From the Washington Post’s Sara Kehaulani Goo.
A new plan by the Transportation Security Administration would allow airline passengers to bring scissors and other sharp objects in their carry-on bags because the items no longer pose the greatest threat to airline security, according to sources familiar with the plans.
In a series of briefings this week, TSA Director Edmund S. “Kip” Hawley told aviation industry leaders that he plans to announce changes at airport security checkpoints that would allow scissors less than four inches long and tools, such as screwdrivers, less than seven inches long, according to people familiar with the TSA’s plans.
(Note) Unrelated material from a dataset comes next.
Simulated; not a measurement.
{"formula": "TlScMo2O8", "space_group": "P-3m1", "property": "refractive index and optical absorption", "method": {"name": "r²SCAN by independent particles, moved to HSE06's gap, without excitons, local fields, phonons or spin–orbit coupling", "program": "dft", "known_error": "In our tests on 54 crystals with direct gaps over 1.2 eV, it missed the refractive index measured below the gap by 3% on average, while Abbe numbers were about a quarter too high, and absorption near the edge was often only half the measured."}, "notes": ["If p, d or f levels of Tl form a band edge, spin–orbit coupling mixes them, which can shrink the spread between polarisations.", "The onsets share the error of HSE06's gap. In our tests on 35 oxides of early transition metals to which it gave over 4 eV, HSE06's gap was always wider than the measured one, mostly an edge of absorption, by 1.0 eV on average.", "The remaining notes are on the crystal's structure and ground state.", "A real form can lie above another if it is made at high pressure or temperature. DFT can also misrank two forms, as r²SCAN puts rutile above anatase, and hcp Co above bcc.", "In a wide-gap oxide of Ti, V, Nb, Ta, Mo or W, the gap in r²SCAN is typically 0 to 15% below the measured edge of absorption, by our tests."], "caution": "The crystal's structure or ground state is in some doubt; see the notes after the results.", "values": {"refractive_index_at_long_wavelengths": 1.94, "electronic_permittivity": 3.77, "refractive_index_at_589_nm": 1.99, "refractive_index_at_589_nm_by_polarisation": {"across c": 1.98, "along c": 2.01}, "birefringence_at_long_wavelengths": 0.033, "birefringence_at_589_nm": 0.031, "abbe_number": 26, "onset_of_direct_absorption_at_1_per_μm_eV": 4.88, "onset_above_band_gap_eV": 0.07, "onset_of_direct_absorption_at_10_per_μm_eV": 5.2, "direct_absorption_at_589_nm_per_μm": 0, "efficiency_of_an_ideal_solar_cell_0.5_μm_thick_by_direct_absorption_percent": 0.0}, "structure": {"cell": {"a": 5.815, "c": 7.42}, "sites": [["Tl", "1a", 0, 0, 0], ["Sc", "1b", 0, 0, 0.5], ["Mo", "2d", "1/3", "2/3", 0.2545], ["O", "2d", "1/3", "2/3", 0.0225], ["O", "6i", 0.1658, 0.8342, 0.3311]], "relaxed_in": "r²SCAN", "starting_structure": "a calculated one from the Materials Project"}, "ground_state": {"method": "r²SCAN", "program": "dft", "energy_above_hull_meV_per_atom": 7, "magnetic_order": "none"}, "notes_on_the_results": {"notes": ["Every transition is moved up by 0.88 eV, which makes the least direct gap 4.84 eV, as in HSE06. The band gap in HSE06 is 4.81 eV, and without phonons nothing is absorbed between the two.", "The transition across r²SCAN's least direct gap, at A, is allowed: its Kane energy 2|p|²/m is 1.14 eV, as a mean over polarisations (1.7 across c and 0.00 along c). That is summed over the 2 transitions within about 0.03 eV of the lowest.", "Some polarisation reaches 1 per μm at 4.86 eV, and at 5.12 eV all of them do, a spread of 0.26 eV. By axis, it is first reached at 4.86 eV across c and 5.12 eV along c.", "Up to 12 eV, the mean ε₂, smoothed, has 5 peaks, of which the lowest in energy and the most prominent are 6.6 at 6.0 eV, 4.7 at 7.4 eV, 6.1 at 8.4 eV and 4.7 at 9.5 eV.", "The remaining notes are on the crystal's structure and ground state.", "The crystal lies 7 meV per atom above another structure of this formula, one from the Materials Project in space group Pnma."]}, "run_times": {"this_property": ["HSE06 single point with band energies (12 atoms, 36 k-points, bands at 3 k-points): 20 s on 16 vCPUs (AMD EPYC).", "r²SCAN single point with independent-particle optics, 2 runs (12 atoms, 100 k-points): 14 s (1 k-point for the optics, 39 empty bands) and 6.7 min (59 empty bands) on 4 vCPUs (AMD EPYC).", "Together these used 33 vCPU-minutes."]}}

These people spoke on condition of anonymity because the TSA intends to make the plans public Friday.
The proposed policy must already be in place, unofficially, as for months I’ve been hearing first-hand reports of persons who’ve had no trouble bringing nail clippers, pen knives, razor blades, etc. within their carry-on luggage. Either that, or the TSA is staffed by boneheaded simpletons who are otherwise unqualified to work at Taco Bell (and being a proud American who is on his way to the airport, I know that couldn’t be the case).
And I suppose the agency has to play the percentages. With only three known instances of persons successfully using box cutters to hijack a plane and crash it into a building (4, if you include the “Let’s Roll” flight, though they struggled with the 2nd half of the equation) in the past 50 months, the TSA are probably just trying to be cost efficient.